Williams was there when club officials met with Bell. Bell agreed as long as he was given a long-term deal. Williams departed as the Hendricks Brothers, Randal and Alan, sat to talk contract. They settled on a two-year deal. Bell had wanted three.
So, Bell arrived in Dunedin in a full-blown snit. He had lost his position. Lloyd Moseby had lost his, too, and was moved to left. Rookie Sil Campusano was the new centre fielder. As DH, Bell hit three Opening Day homers in Kansas City facing former Cy Young Award winner Bret Saberhagen.
The doomed experiment last 10 games into the season.
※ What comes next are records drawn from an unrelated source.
Simulation summary

Compound & Space group & Theory & Unscreened free-carrier plasma energy ħω_p [eV] & Lowest bare plasma energy over all polarisations [eV] & Lowest-energy plasmon [eV] & Solar absorptivity of the opaque material [%] & Visible light transmission (VLT) through a 10 nm film [%] & Bandwidth of hyperbolic dispersion [eV] \\
\hline
tetragonal CeFeSiN & P4/nmm & r2SCAN & 2.23 & 1.63 & 15.16 & 56 & 34 & 0.00 \\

Simulation summary

With WC, we obtain for TlGaTe2 (space group I4/mcm) a formation energy from the elements of -0.33 eV atom⁻¹.

Calculations on Y2Lu2S3O3 (space group C2) with PBE yield a formation energy from the elements of -2.67 eV atom⁻¹.

Calculations on Sn3Ge5Si4C4 (space group Cm) with LDA (remark: doubtful: it includes the strain energy of another functional's geometry) yield a formation energy from the elements of 0.21 eV atom⁻¹.

Calculations on InAl3P2O10 (space group P1) with PBE (remark: doubtful: it includes the strain energy of another functional's geometry) yield a formation energy from the elements of -2.35 eV atom⁻¹.

With PBEsol, we obtain for InAl3Sb3N (space group R3m) a formation energy from the elements of -0.11 eV atom⁻¹.

Calculations on Hg3CdSeTe3 (space group Cm) with PBE yield a formation energy from the elements of -0.24 eV atom⁻¹.

With PBEsol, we obtain for FeNaAs (space group P4/nmm) a formation energy from the elements of -0.27 eV atom⁻¹.

Calculations on TiZrSr2O6 (space group Pmm2) with r2SCAN (remark: doubtful: it includes the strain energy of another functional's geometry) yield a formation energy from the elements of -3.52 eV atom⁻¹.

With PBE, we obtain for HfZr2CN2 (space group I4mm) a formation energy from the elements of -1.53 eV atom⁻¹.

With PBE, we obtain for a sheet of Si2Ge4As3P3 a formation energy from the elements of -0.06 eV atom⁻¹.

Calculations on MoNbAs2 (space group P21/m) with PBE yield a formation energy from the elements of -0.42 eV atom⁻¹.

With PBE+D3(BJ), we obtain for ZnCdAsPS6 (space group P1) a formation energy from the elements of -0.41 eV atom⁻¹.

Calculations on ilmenite BiNaO3 (space group R-3) with PBEsol yield a formation energy from the elements of -1.21 eV atom⁻¹.

With r2SCAN, we obtain for CdMgSTe (space group R3m) (remark: doubtful: it includes the strain energy of another functional's geometry) a formation energy from the elements of -0.93 eV atom⁻¹.

With PBE, we obtain for FeB-type PtY (space group Pnma) (remark: doubtful: it includes the strain energy of another functional's geometry) a formation energy from the elements of -1.23 eV atom⁻¹. Experimentally, it has a formation enthalpy of -208 kJ/mol (powder, direct synthesis calorimetry at 1473 K).

With MACE-MPA-0+D3(BJ) (machine-learned potential), we obtain for NbYO4 (space group P21) a formation energy from the elements of -3.22 eV atom⁻¹.

Calculations on Nb2TaB2 (space group P4/mbm) with PET-OMat-S (machine-learned potential) yield a formation energy from the elements of -0.65 eV atom⁻¹.

With AM05, we obtain for NbTa3N4 (space group C2) a formation energy from the elements of -1.44 eV atom⁻¹.

With PET-MAD-S 1.6 (machine-learned potential), we obtain for InAl4P3Sb2 (space group Cm) a formation energy from the elements of -0.43 eV atom⁻¹.

With PBE, we obtain for ZrHf5N4 (space group Pm) a formation energy from the elements of -1.47 eV atom⁻¹.

Calculations on VWSi (space group P-62m) with PBEsol yield a formation energy from the elements of -0.31 eV atom⁻¹.

Calculations on IrRu2HfO8 (space group P2/m) with MACE-MPA-0 (machine-learned potential) yield a formation energy from the elements of -1.66 eV atom⁻¹.

Calculations on In4B2As3P3 (space group P1) with PET-OMAD-S (machine-learned potential) yield a formation energy from the elements of -0.05 eV atom⁻¹.

Calculations on Pb2CO3Br2 (space group P4/mbm) with SCAN (remark: doubtful: it includes the strain energy of another functional's geometry) yield a formation energy from the elements of -1.41 eV atom⁻¹.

Computed values

crystal & symmetry & functional & Bader partial charge averaged over Mn sites [e] & Bader partial charge averaged over Rh sites [e] & Bader partial charge averaged over Sn sites [e] & Bader partial charge averaged over B sites [e] \\
\hline
SnRh$_{5}$Mn$_{2}$B$_{2}$ & P4/mbm & DFT-r2SCAN & 0.98 & -0.53 & 0.62 & 0.04 \\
Simulation summary

1. BaSbO3 [R-3]: DFT-r2SCAN (remark: without LO-TO splitting) highest zone-center phonon frequency 606 cm⁻¹ [measured: BaSbO3 (breathing-distorted cubic perovskite, Fm-3m): highest zone-centre phonon = 672 cm⁻¹ (powder, Raman scattering)]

orthorhombic Cu2MgSiS4 in Pmn21
functional: r²SCAN, averaged at 300 K, over all directions
average hole effective mass: 1.31 mₑ

triclinic LiCa2Mg12Ni4AlO20 in P-1
functional: r²SCAN+U+rVV10, without spin-orbit coupling, averaged at 300 K, over all directions
average hole effective mass: 2.21 mₑ

orthorhombic SrFe2OS2 in Pmmn
functional: r²SCAN+rVV10, without spin-orbit coupling, averaged at 300 K, over all directions
average hole effective mass: 6.33 mₑ

monoclinic Cs2Rb3Na2Ag8V5O20 in C2
functional: r²SCAN+rVV10, without spin-orbit coupling, averaged at 300 K, over all directions
average hole effective mass: 1.96 mₑ

monoclinic Mg3Mn2(CN2)5 in C2/m
functional: r²SCAN+rVV10, without spin-orbit coupling, averaged at 300 K, over all directions
average hole effective mass: 1.52 mₑ

monoclinic PbMg4Zn14Sn3Te2O32 in C2
functional: a calculation of effective masses (r²SCAN on HSE06's structure, without spin-orbit coupling)
average hole effective mass: 5.68 mₑ
effective hole mass m_h* along the direction of smallest mass: 3.64 mₑ
highest hole effective mass in any crystal direction: 9.19 mₑ
density of states effective mass of holes m_dh: 4.20 mₑ
energy separation between the highest and second-highest valence bands at the VBM k-point: 0.08 eV
closest approach in energy of the top valence band to the next lower band around the VBM: 0.00 eV

triclinic GeAs2O7 in P-1
functional: r²SCAN+rVV10, averaged at 300 K
average hole effective mass: 6.31 mₑ

monoclinic AsSe2 in C2
functional: r²SCAN, without spin-orbit coupling, averaged at 300 K, over all directions
average hole effective mass: 0.33 mₑ

CuMg30GaV16O72 in P3
functional: r²SCAN, without spin-orbit coupling, averaged at 300 K, over all directions
remark: or more
average hole effective mass: 50.00 mₑ

trigonal InAlTeO6 in P-31c
functional: r²SCAN+rVV10, averaged at 300 K
average hole effective mass: 7.10 mₑ

ZnBe2S3 in P31
functional: r²SCAN, averaged at 300 K, over all directions
average hole effective mass: 1.06 mₑ

orthorhombic Li3BiMg2O6 in Fddd
functional: r²SCAN+rVV10, averaged at 300 K
average hole effective mass: 2.80 mₑ

LiBS2 in I-42d
functional: r²SCAN, averaged at 300 K, over all directions
average hole effective mass: 0.55 mₑ

hexagonal La3AgSiSe7 in P63
functional: r²SCAN+rVV10, without spin-orbit coupling, averaged at 300 K, over all directions
average hole effective mass: 1.54 mₑ

RbNaTeO3 in P21/c
functional: r²SCAN+rVV10, without spin-orbit coupling, averaged at 300 K, over all directions
average hole effective mass: 2.40 mₑ

InGeAsO6 in P-31c
functional: r²SCAN+rVV10, averaged at 300 K
average hole effective mass: 4.90 mₑ

LiMg10O9(OH)F2 in R-3m
functional: r²SCAN+rVV10, averaged at 300 K
average hole effective mass: 4.78 mₑ

trigonal Cu18MnIn9Ga7HfO36 in P3m1
functional: r²SCAN, without spin-orbit coupling, averaged at 300 K, over all directions
average hole effective mass: 18.16 mₑ

monoclinic ScSbO4 in P2/c
functional: r²SCAN+rVV10, averaged at 300 K
average hole effective mass: 1.83 mₑ

trigonal Zn3TiGe2O9 in P-3
functional: r²SCAN+rVV10, averaged at 300 K
average hole effective mass: 5.09 mₑ

rhombohedral ZnSn(BO3)2 in R-3
functional: r²SCAN+rVV10, averaged at 300 K
average hole effective mass: 1.78 mₑ

tetragonal NaBiTi2O6 in I4mm
functional: r²SCAN, averaged at 300 K, over all directions
average hole effective mass: 1.58 mₑ

orthorhombic Sb2SiO5 in Cmc21
functional: r²SCAN, averaged at 300 K, over all directions
average hole effective mass: 3.64 mₑ

K3Na(TeO3)2 in P-3
functional: r²SCAN+rVV10, without spin-orbit coupling, averaged at 300 K, over all directions
average hole effective mass: 7.48 mₑ

orthorhombic NaBiTiO4 in Pbcm
functional: r²SCAN+rVV10, without spin-orbit coupling, averaged at 300 K, over all directions
average hole effective mass: 1.96 mₑ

Bell was back in left. Moseby was back in centre. It was not Williams’ decision to move Bell from left to DH.
The Jays’ final three road games were at Fenway. I walked into Williams’ office and said, “I have a question?”
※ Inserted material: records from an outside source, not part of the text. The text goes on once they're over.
Calculated properties

Within r2SCAN+rVV10, cubic Tl4ICl3 (Im-3m) is found to have an average volume per atom of 30 Å3/atom.
monoclinic Bi2ICl (C2/m) (temperature: 600, bands: hse06, doping: 20) was studied in r2SCAN's bands fitted to HSE06's (with spin-orbit coupling), where its HSE06+SOC band gap of the bands used (negative for band overlap) equals 0.07 eV.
Simulation summary

[r2SCAN] Ga2Nb3LaB4 (space group P2/c, #13), without spin polarization: cell volume per atom = 14.8 Å3/atom
[r2SCAN] WCuO3 (space group R-3c, #167): formation enthalpy = -1.58 eV/atom
[r2SCAN+U] SrMn(CO3)2 (space group P-1): theoretical density = 3.65 g/cm^3, energy above the convex hull of competing phases = 33 meV/atom
[r2SCAN] Ni3Sr9O14 (space group Pmmm, #47) (remark: the magnetic order is undecided): magnetization M = 0.08 μB per atom
[r2SCAN+U] Mg9Mn6V5O20 (space group I-4m2): cell volume per atom = 10.0 Å3/atom
[r2SCAN+rVV10] CrHfO5 (space group C2): cell volume per atom = 12.7 Å3/atom
[r2SCAN] PrCs3N2 (space group P-421m, #113) (remark: 4f moments left out): largest site-resolved magnetic moment = 0.13 μB, magnetization = 0.00 T, modulus of the electron spin polarization P(EF) = 0.00 %
[r2SCAN] RuMnBaH6 (space group P63mc, #186): bulk modulus B = 49 GPa
[r2SCAN] SnZn2Zr2 (space group Fdd2, #43): cell volume per atom = 19.1 Å3/atom
[r2SCAN] Ag2ScRuO5 (space group Pnma): cell volume per atom = 12.8 Å3/atom
[r2SCAN] WNa4Se4S (space group P21, #4): theoretical density = 3.59 g/cm^3, energy above the convex hull of competing phases = 54 meV/atom, atomization energy per atom = 3.49 eV/atom
[r2SCAN+rVV10] SnZr2S6 (space group C2/m, #12): theoretical minimum direct band gap = 1.49 eV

crystal  space group  case  functional  result  measured
2H-WTe$_2$  -  two-dimensional (2D) nanosheet, 3-layer slab  HSE06@PBE  computed energy band gap 1.32 eV  WTe2 (1T'): band gap 0.06 eV (monolayer, film, epitaxial, approximate, spin-orbit gap, STS and ARPES)
InAl$_2$As$_3$  P3m1  neutral In self-interstitial (In$_\text{i}$), 54-atom supercell  DFT-LDA  computed largest E$_g$ near the Fermi energy 0.369 eV; computed E$_{gap}$ (HOMO-LUMO) 0.000 eV  -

Williams answered, “You want to know why we are starting three lefties at Fenway?” He guessed accurately. Jeff Musselman, Mike Flanagan and Jimmy Key all won to cut the Red Sox lead from 6 1/2 games to 4 1/2.
The Jays returned home and swept the Baltimore Orioles to finish two games back of the Red Sox, tied with the Milwaukee Brewers. Just like 1987. As one player said, “People are going to look at 1987 and 1988 100 years from now and say, ‘Man they must have been great races in back-to-back years.’ We should have won in 1987. We weren’t close in 1988.”
After a 12-24 start in 1989 and being swept in Minneapolis by scores of 6-5, 10-8 and 13-1, Williams was fired. He was replaced by Cito Gaston, who should have won the manager of the year that season.
* * *
FINAL SIGHTING: The last time we saw Williams was as a coach with the Phillies in 2008. He told me he was not coming back the next season.
“What am I going to do?” Williams repeated. “I’m going to get in a car and follow a bus.”
His son Brady was managing in the Tampa Bay Rays system.
One thing about Williams, he always knew the signs.